Ezequiel Gonzalez Ocantos

August, 2021 - October, 2021

Visiting Professor

University of Oxford Nuffield College, Department of Politics & International Relations

Gonzales OcantosEzequiel Gonzalez Ocantos (Ph.D. Notre Dame, 2012) is Associate Professor in the Department of Politics and International Relations and Professorial Fellow of Nuffield College, at the University of Oxford. His primary research agenda is in the field of Comparative Judicial Politics, with a regional focus on Latin America. He has written about judicial behaviour and strategic litigation; transitional justice; judicial dialogue in the Inter-American Human Rights System; and the relationship between courts and public opinion. He is currently studying the causes and consequences of anti-corruption judicial crusades in Latin America, comparing national chapters of the Lava Jato investigation. In addition to his work on courts, Ezequiel Gonzalez Ocantos has published on the political economy of electoral corruption and on qualitative methods.
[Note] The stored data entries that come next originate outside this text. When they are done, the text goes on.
[-3.25, -7.52, 19.87], [-4.86, -6.1, 20.31], [-3.25, 1.49, 20.37], [-3.26, 0.36, 20.84], [-4.79, -6.44, 22.44], [-3.39, -0.04, 23.05], [-5.04, -7.52, 22.96], [-2.03, 1.52, 23.46], [-8.11, -2.59, 6.94], [-6.49, -1.28, 7.38], [-8.11, -3.75, 7.27], [-8.11, -4.93, 7.63], [-6.49, -1.51, 9.51], [-8.11, -0.12, 9.88], [-3.24, -7.72, 9.93], [-3.24, -8.87, 10.34], [-8.11, -0.48, 12.06], [-3.24, -9.22, 12.51], [-8.11, -1.62, 12.51], [-8.11, -2.76, 12.96], [-6.49, -4.51, 14.67], [-8.11, -3.11, 15.12], [-6.49, -0.58, 15.12], [-3.24, -6.79, 15.57], [-8.11, -3.47, 17.28], [-3.24, -7.14, 17.73], [-8.11, -4.61, 17.73], [-8.11, -0.68, 18.18], [-6.5, -2.44, 19.87], [-8.13, -1.03, 20.3], [-3.26, -8.62, 20.4], [-3.26, -9.72, 20.93], [-8.19, -1.42, 22.42], [-9.68, -4.99, 23.11], [-7.98, -2.53, 22.88], [-7.81, -3.66, 23.33], [-1.95, 0.09, 39.21], [-2.76, -2.44, 39.18], [-1.14, -1.59, 37.39], [-3.57, -0.75, 37.36], [-1.95, 0.1, 35.42], [-2.76, -2.44, 35.41], [-1.14, -1.59, 33.5], [-3.57, -0.75, 33.5], [-1.95, 0.1, 31.56], [-2.76, -2.44, 31.56], [-1.13, -1.58, 29.61], [-3.55, -0.78, 29.59], [-1.97, 0.1, 27.58], [-2.77, -2.46, 27.46], [-1.2, -1.5, 25.81], [-3.73, -0.63, 25.75], [-3.57, -4.97, 39.21], [-4.38, -7.5, 39.18], [-2.76, -6.66, 37.39], [-5.19, -5.81, 37.36], [-3.57, -4.97, 35.42], [-4.38, -7.5, 35.41], [-2.76, -6.66, 33.5], [-5.19, -5.81, 33.5], [-3.57, -4.97, 31.56], [-4.38, -7.5, 31.56], [-2.74, -6.63, 29.61], [-5.16, -5.82, 29.59], [-3.58, -4.94, 27.46], [-4.4, -7.52, 27.56], [-2.79, -6.64, 25.89], [-5.44, -5.8, 25.75], [-5.19, -1.6, 39.21], [-6.0, -4.12, 39.18], [-4.38, -3.28, 37.39], [-6.82, -2.44, 37.36], [-5.19, -1.59, 35.42], [-6.0, -4.12, 35.41], [-4.38, -3.28, 33.5], [-6.82, -2.44, 33.5], [-5.19, -1.59, 31.56], [-6.0, -4.12, 31.56], [-4.39, -3.25, 29.6], [-6.81, -2.46, 29.63], [-5.2, -1.62, 27.74], [-6.01, -4.1, 27.73], [-4.45, -3.32, 25.68], [-6.5, -1.42, 25.53], [-6.81, 1.78, 39.21], [-7.62, -0.75, 39.18], [-6.01, 0.1, 37.39], [-1.95, -4.12, 37.36], [-6.82, 1.78, 35.42], [-7.63, -0.75, 35.41], [-6.0, 0.1, 33.5], [-1.95, -4.12, 33.5], [-6.82, 1.78, 31.56], [-7.63, -0.75, 31.56], [-5.99, 0.11, 29.61], [-1.99, -4.13, 29.58], [-6.81, 1.82, 27.69], [-7.64, -0.74, 27.73], [-5.42, 1.45, 25.45], [-1.69, -4.23, 25.58], [-6.81, -6.66, 39.21], [-4.38, 0.94, 39.18], [-2.76, 1.78, 37.39], [-5.19, 2.63, 37.36], [-6.82, -6.66, 35.42], [-4.38, 0.94, 35.41], [-2.76, 1.78, 33.5], [-5.19, 2.63, 33.5], [-6.82, -6.66, 31.56], [-4.38, 0.94, 31.56], [-2.77, 1.82, 29.61], [-5.22, 2.59, 29.63], [-6.83, -6.66, 27.78], [-4.4, 0.97, 27.75], [-2.46, 1.64, 25.53], [-4.85, 3.71, 25.53], [-8.43, -3.28, 39.21], [-6.0, 4.32, 39.18], [-7.63, -4.97, 37.39], [-3.57, -9.19, 37.36], [-8.44, -3.28, 35.42], [-6.0, 4.32, 35.41], [-7.63, -4.97, 33.5], [-3.57, -9.19, 33.5], [-8.44, -3.28, 31.56], [-6.0, 4.32, 31.56], [-7.61, -4.98, 29.63], [-3.61, -9.2, 29.6], [-8.41, -3.24, 27.76], [-6.0, 4.3, 27.78], [-7.32, -3.57, 25.42], [-3.35, -9.29, 25.81]], "largest_force_eV_per_A": 0.079}, "notes_on_the_results": {"warnings": ["The interface has rearranged, moving an atom of V in VIr₃ by 1.5 Å. The work includes that, and another search could end elsewhere."]}, "run_times": ["structure search with the learned potential PET-MAD and D3 (236 atoms): 866 s on 16 vCPUs (AMD EPYC).", "r²SCAN+rVV10 potentials and edges of a bulk crystal in our DFT code (4 atoms): 4 s on 16 vCPUs (AMD EPYC).", "HSE06 band edges of a bulk crystal in our DFT code (4 atoms): 6 s on 16 vCPUs (AMD EPYC).", "r²SCAN+rVV10 relaxation of a slab in our DFT code, 5 runs (96 to 236 atoms): 82 to 924 s each on 16 vCPUs (AMD EPYC, Intel Xeon).", "r²SCAN+rVV10 single point of a slab in our DFT code, 2 runs (236 atoms): 266 to 389 s each on 60 vCPUs (AMD EPYC).", "r²SCAN+rVV10 single point of a slab in our DFT code, 3 runs (96 to 140 atoms): 80 to 175 s each on 16 vCPUs (AMD EPYC, Intel Xeon)."]}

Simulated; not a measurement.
{"formula": "LaAg2InF8", "space_group": "P2/m", "property": "electronic permittivity and Born charges", "method": {"name": "HSE06 perturbation theory, with the ions held, on the structure from r²SCAN", "program": "dft", "known_error": "In our tests of HSE06 on 19 crystals without moments, the electronic permittivity was typically 2% from the measured one, and at worst 35% too low."}, "notes": ["The indices and the reflectance, at normal incidence, hold well below the gap and above the vibrations, and the polarisability is by Clausius and Mossotti's relation. A single permittivity is a mean over directions, and the single index and the reflectance follow from the mean electronic permittivity. The principal indices are listed lowest first, and the birefringence is their spread.", "Tensors have x along a and y in the plane of a and b, and a Born tensor is that of the atom at its site's listed position, with a row for each direction of the field. An element's sites are numbered in the structure's order.", "The structure's stability wasn't tested in HSE06.", "The remaining notes are on the crystal's structure and ground state.", "r²SCAN puts Cu's and Ag's filled d levels too high, so such a compound's gap is typically 1 to 2 eV too narrow, and can close."], "structure": {"cell": {"a": 3.922, "b": 7.697, "c": 5.825, "beta": 91.8}, "sites": [["Ag", "2i", 0, 0.2724, 0], ["La", "1g", 0.5, 0, 0.5], ["In", "1h", 0.5, 0.5, 0.5], ["F", "2m", 0.0046, 0, 0.7367], ["F", "2n", 0.0265, 0.5, 0.2951], ["F", "4o", 0.4772, 0.2721, 0.7172]], "relaxed_in": "r²SCAN", "starting_structure": "a calculated one from the Alexandria database"}, "values": {"electronic_permittivity": 2.53, "refractive_index": 1.59, "principal_refractive_indices": [1.583, 1.592, 1.592], "birefringence": 0.009, "reflectance_below_the_gap": 0.052, "electronic_polarisability_Å3_per_formula_unit": 14.1, "electronic_permittivity_tensor": [[2.53, 0, 0.01], [0, 2.54, 0], [0.01, 0, 2.51]], "born_charges_e": [{"site": "Ag", "mean": 1.39, "tensor": [[1.24, 0, -0.01], [0, 1.28, 0], [-0.03, 0, 1.65]]}, {"site": "La", "mean": 3.97, "tensor": [[4.23, 0, 0.01], [0, 4.23, 0], [0.02, 0, 3.45]]}, {"site": "In", "mean": 3.42, "tensor": [[3.58, 0, 0.03], [0, 3.51, 0], [0.08, 0, 3.16]]}, {"site": "F1", "mean": -1.34, "tensor": [[-1.73, 0, -0.03], [0, -1.03, 0], [-0.02, 0, -1.27]]}, {"site": "F2", "mean": -1.22, "tensor": [[-1.39, 0, -0.08], [0, -1.0, 0], [-0.07, 0, -1.26]]}, {"site": "F3", "mean": -1.26, "tensor": [[-1.02, 0, 0.05], [0.01, -1.56, -0.07], [0.03, -0.03, -1.21]]}]}, "ground_state": {"method": "r²SCAN", "program": "dft", "energy_above_hull_meV_per_atom": 71, "magnetic_order": "none"}, "run_times": {"this_property": ["HSE06 single point (12 atoms, 36 k-points): 19 s on 16 vCPUs (Intel Xeon).", "HSE06 DFPT permittivity and Born charges with their ground state (12 atoms, 36 k-points, further k-points of its own for the field's response): 1.9 min on 16 vCPUs (Intel Xeon).", "Together these used 35 vCPU-minutes."]}}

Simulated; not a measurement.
{"property": "binding energies and charge levels of a defect pair", "host": "rutile SnO₂", "formula": "SnO2", "space_group": "P4_2/mnm", "defect": "Nb on a site of Sn next to Sb on a site of Sn", "symbol": "Nb_Sn–Sb_Sn", "method": "The defects' values and the gaps are calculated by DFT, and not measured. The main ones are the hybrid HSE06's, with PBE0's and r²SCAN's beside them where those were obtained. The program is the DFT code, a plane-wave PAW code, at 420 eV, with one mean-value k-point in each supercell. In every functional the cell is held at r²SCAN's lattice, and the host's sites and the distances between them are r²SCAN's. At each charge r²SCAN relaxed many starts in the small cell (sites, bonds made or broken, spins and random moves), and the best of those in the main cell. HSE06 then relaxed the best few at the charges that might be stable, with further starts where a carrier might settle on one atom. PBE0, whose gap is wider, relaxed HSE06's lowest states again. Charged cells have Kumagai and Oba's correction (Phys. Rev. B 89, 195205), by our own code, with the static permittivity. Band edges are the perfect crystal's in the same functional, a hybrid's from a coarse mesh plus r²SCAN's change to a fine one, and they aren't shifted to the measured gap. As a check of the size, r²SCAN's lowest structures were relaxed again in the large cell. There is no spin–orbit coupling, dispersion term or vibrational energy. Each run's spin is collinear and fixed. Open shells with no net spin were tried only on dangling bonds in a covalent crystal, or where some moments had turned over by themselves. Holes on separate anions were mostly tried only with parallel spins, so their net spin is undecided.", "known_error": "Against 60 measured levels of pairs, most of them in Si and none a deep one in an oxide, this method's HSE06 missed by 0.09 eV on average and by at most 0.42, so close levels or spins may be in the wrong order, and 14 of the 60 came out metastable or at or beyond a band's edge. Against 18 measured binding energies HSE06 missed by 0.21 eV on average and by at most 0.74, nearly always binding too strongly. Other functionals' values weren't checked against measurements. Levels in wide-gap oxides and nitrides are probably less sure, since they move with the share of exact exchange. The large cell moved about 95% of r²SCAN's levels and bindings by 0.09 eV or less, though it tends to move a layered host's further. Searching 61 defects again, with three times the random moves, found a lower state in HSE06 for 5 of them, by 0.2 to 0.5 eV, and at 7 of 183 stable charges.", "definitions": "The two parts are nearest neighbours of their kinds of site, and an interstitial lies beside its partner or on an atom beside it. A binding energy is the separate parts' energy less the pair's, so it's positive where they attract. At a fixed charge the parts share it in the cheapest way that their counted states allow, which may leave a hole (h⁺) or an electron (e⁻) to the crystal. At a given Fermi level each has its own stable charge, and electrons come and go at that level. A neutral defect is the lowest of its neutral state and its charged ones with their carriers given to the crystal, at the band's edge or self-trapped. Each charge has the lowest sites, shape and spin that were found for it, so a level may join states on unlike sites. Levels are thermodynamic. Stable charges, structures and unlabelled values are HSE06's. A level at or just beyond an edge is of a localised state, and may lie inside the real gap, above all where HSE06's is too narrow. Another functional's values are for the same charges, from its own valence band, and may lie outside its own gap. They're left out where no such state was obtained in it, or its lowest isn't counted. A state isn't counted if a carrier has over 30% of its weight spread on the far half of the atoms, so shallow, hydrogen-like levels are missing, and such a donor or acceptor shows as charged across the gap. Nor is one in which the host breaks down at an extreme charge, by joining its anions with more holes than the parts bring or by further atoms leaving their sites, though most that have a milder charge's shape do count, as do most pairs with v_O at +2. Such states weren't searched in full. A state's energy is its cell's less the perfect cell's, with its electrons exchanged at the valence band's top and no reservoir for its atoms. Its nearest atoms are in Å from its middle. An atom's moment is the spin in its share of the cell, which can be a neighbour's dangling bond's. A small v is a vacancy.", "notes_with_values_in_HSE06_unless_they_name_another_method": [], "band_gap_eV": {"HSE06": 2.84, "PBE0": 3.55, "r2SCAN": 1.77}, "binding_energies": {"at_fixed_charge": [{"reaction": "Nb_Sn(+1) + Sb_Sn(+1) → Nb_Sn–Sb_Sn(+2)", "binding_eV": {"HSE06": -0.3, "PBE0": -0.3, "r2SCAN": -0.3, "r2SCAN_in_the_large_cell": -0.3}}, {"reaction": "Nb_Sn(+1) + Sb_Sn(+1) + e⁻ → Nb_Sn–Sb_Sn(+1)", "binding_eV": {"HSE06": -0.23}}], "by_fermi_level_in_HSE06": [{"fermi_level": "the valence band's top", "reaction": "Nb_Sn(+1) + Sb_Sn(+1) → Nb_Sn–Sb_Sn(+2)", "binding_eV": {"HSE06": -0.3}}, {"fermi_level": "mid-gap", "reaction": "Nb_Sn(+1) + Sb_Sn(+1) → Nb_Sn–Sb_Sn(+2)", "binding_eV": {"HSE06": -0.3}}, {"fermi_level": "the conduction band's bottom", "reaction": "Nb_Sn(+1) + Sb_Sn(+1) + e⁻ → Nb_Sn–Sb_Sn(+1)", "binding_eV": {"HSE06": -0.23}}], "between_neutral_defects_in_HSE06": {"binding_eV": {"HSE06": -0.23}, "with_their_carriers_in_the_crystal": ["Nb_Sn–Sb_Sn(+1)", "Nb_Sn(+1)", "Sb_Sn(+1)"]}, "further_apart_in_r2SCAN": {"charge": 2, "about": "Some pairings beyond nearest neighbours, on the nearest pair's kinds of site, each relaxed once at its spin, with no search. A negative energy means that it's bound more strongly.", "pairings": [{"sites_apart_Å": 4.76, "energy_above_the_nearest_pair_eV": {"r2SCAN": -0.06}}, {"sites_apart_Å": 4.76, "energy_above_the_nearest_pair_eV": {"r2SCAN": -0.05}}]}}, "stable_charges_in_HSE06": [2, 1], "charge_transition_levels": [{"transition": "(+2/+1)", "above_valence_band_eV": {"HSE06": 2.78, "PBE0": 3.16, "r2SCAN": 2.01}, "below_conduction_band_in_HSE06_eV": 0.07}], "levels_at_or_just_beyond_an_edge_in_HSE06": [{"transition": "(+1/0)", "above_valence_band_eV": {"HSE06": 3.08, "r2SCAN": 2.18}, "below_conduction_band_in_HSE06_eV": -0.24}], "parts_alone": {"Nb_Sn": {"stable_charges_in_HSE06": [1], "charge_transition_levels": []}, "Sb_Sn": {"stable_charges_in_HSE06": [1], "charge_transition_levels": []}}, "states": [{"method": "HSE06", "charge": 2, "stable_for_fermi_levels_eV": [0.0, 2.78], "net_spin_μB": 0, "structure": "One Nb lies on a 6-fold site of Sn, with 6 O at 1.93 to 2.11 Å. One Sb lies on a 6-fold site of Sn, with 6 O at 1.99 to 2.02 Å. Those two atoms are 3.79 Å apart.", "energy_eV": {"HSE06": 1006.43}, "of_which_Kumagai_Oba_correction_eV": 0.632, "nearest_atoms": ["Nb -1.21 1.21 -0.81", "Sb 1.21 -1.21 0.81", "O -2.07 2.07 -2.31", "O -2.05 2.05 0.74", "O 0.30 -2.10 2.35", "O 2.10 -0.29 2.34", "O 0.32 -2.12 -0.72", "O 2.12 -0.31 -0.72", "O -2.58 -0.24 -0.78", "O 2.64 -2.62 0.82", "O 0.24 2.59 -0.77", "O -0.26 0.25 -2.30", "O -0.22 0.21 0.75"], "next_state_found": {"method": "HSE06", "higher_by_eV": {"HSE06": 0.13}, "net_spin_μB": 0, "structure": "One Nb lies on a 6-fold site of Sn, with 6 O at 1.93 to 2.09 Å. One Sb lies on a 6-fold site of Sn, with 6 O at 1.99 to 2.01 Å. Those two atoms are 3.25 Å apart."}}, {"method": "HSE06", "charge": 1, "stable_for_fermi_levels_eV": [2.78, 2.84], "net_spin_μB": 1, "structure": "One Sb lies on a 6-fold site of Sn, with 6 O at 2.00 to 2.01 Å. One Nb lies on a 6-fold site of Sn, with 6 O at 2.02 to 2.10 Å. Those two atoms are 3.22 Å apart. Its largest moments, in μB, are 0.75 on Nb.", "energy_eV": {"HSE06": 1009.206}, "of_which_Kumagai_Oba_correction_eV": 0.174, "nearest_atoms": ["Sb 0.00 0.00 1.61", "Nb 0.00 0.00 -1.61", "O -0.91 0.90 3.14", "O 0.91 -0.90 3.14", "O 0.90 -0.89 0.07", "O -0.90 0.89 0.06", "O 1.42 1.42 1.60", "O -1.42 -1.42 1.60", "O -1.42 -1.43 -1.59", "O 1.43 1.43 -1.59", "O -0.91 0.91 -3.20", "O 0.91 -0.91 -3.20"]}, {"method": "HSE06", "charge": 0, "stable_for_fermi_levels_eV": null, "net_spin_μB": 0, "structure": "One Sb lies on a 6-fold site of Sn, with 6 O at 2.05 to 2.48 Å. One Nb lies on a 6-fold site of Sn, with 6 O at 1.85 to 2.07 Å. Those two atoms are 3.31 Å apart.", "energy_eV": {"HSE06": 1012.286}, "of_which_Kumagai_Oba_correction_eV": 0}], "search": {"charges_tried": [-2, -1, 0, 1, 2, 3], "r2SCAN_relaxations_in_the_small_cell": 269, "r2SCAN_relaxations_in_the_main_cell": 19, "HSE06_relaxations": 4}, "host_crystal": {"lattice": "relaxed in r²SCAN", "primitive_cell_Å": ["0.0000 0.0000 3.2003", "4.7600 0.0000 0.0000", "0.0000 4.7600 0.0000"], "atoms_Å": ["Sn 0.0000 0.0000 0.0000", "Sn 2.3800 2.3800 1.6002", "O 1.4560 1.4560 0.0000", "O 3.3040 3.3040 0.0000", "O 0.9240 3.8361 1.6002", "O 3.8361 0.9240 1.6002"], "static_permittivity_in_r2SCAN_xx_yy_zz": [11.9, 11.9, 9.6], "supercells": {"small": {"atoms": 72, "nearest_image_Å": 9.6}, "main": {"atoms": 120, "nearest_image_Å": 12.4, "matrix": [[-2, 2, -1], [2, -1, -2], [-2, -2, 1]], "k_point": [0.188, -0.23, 0.25]}, "large": {"atoms": 288, "nearest_image_Å": 16.5}}}, "run_times": ["search of many r²SCAN relaxations, four at a time, in the small cell, 10 runs (72 atoms): 310 to 1,205 s each on 16 vCPUs (AMD EPYC).", "r²SCAN relaxation, in the main cell, 22 runs: 39 to 228 s each on 8 vCPUs (AMD EPYC, Intel Xeon).", "HSE06 band edges, in the primitive cell (6 atoms): 9 s on 32 vCPUs (AMD EPYC).", "r²SCAN band edges, in the primitive cell, 2 runs (6 atoms): 8 s each on 32 vCPUs (AMD EPYC).", "HSE06 relaxation, in the main cell, 5 runs: 6 to 9 s each on one H100.", "r²SCAN relaxation, in the large cell, 3 runs: 4 to 17 s each on one H100.", "PBE0 relaxation, in the main cell, 3 runs: 5 to 9 s each on one H100.", "PBE0 band edges, in the primitive cell (6 atoms): 8 s on 32 vCPUs (AMD EPYC)."]}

He is the author of two books: Shifting Legal Visions: Judicial Change and Human Rights Trials in Latin America (Cambridge University Press, 2016), winner of the Pritchett Best Book Award from APSA's Law and Courts Section, the best book award from ISA's Human Rights Section, and the Van Cott Best Book Award from LASA's Political Institutions Section; and The Politics of Transitional Justice in Latin America: Power, Norms and Capacity Building (Cambridge University Press, 2020). His peer-reviewed articles have appeared in the American Journal of Political Science, Comparative Politics, Comparative Political Studies, European Journal of Political Research, International Studies Quarterly, Law & Society Review, Journal of Peace Research, Sociological Methods & Research, and The International Journal of Constitutional Law, among others. In 2018 Ezequiel Gonzalez Ocantos won the Philip Leverhulme Prize in Politics and International Relations.

Research interests

Comparative Judicial Politics, Law & Society, Transitional Justice, Corruption, Latin America, Qualitative Methods

Research project pursued at the CEE

During his time at Sciences Po he will be completing a book manuscript on the causes and consequences of anti-corruption judicial crusades in Latin America, with a focus on various national chapters of the Lava Jato (Car Wash) investigation. He will also be starting a new project on judicial nepotism and another on the political determinants of corruption accusations, both using data from Argentina.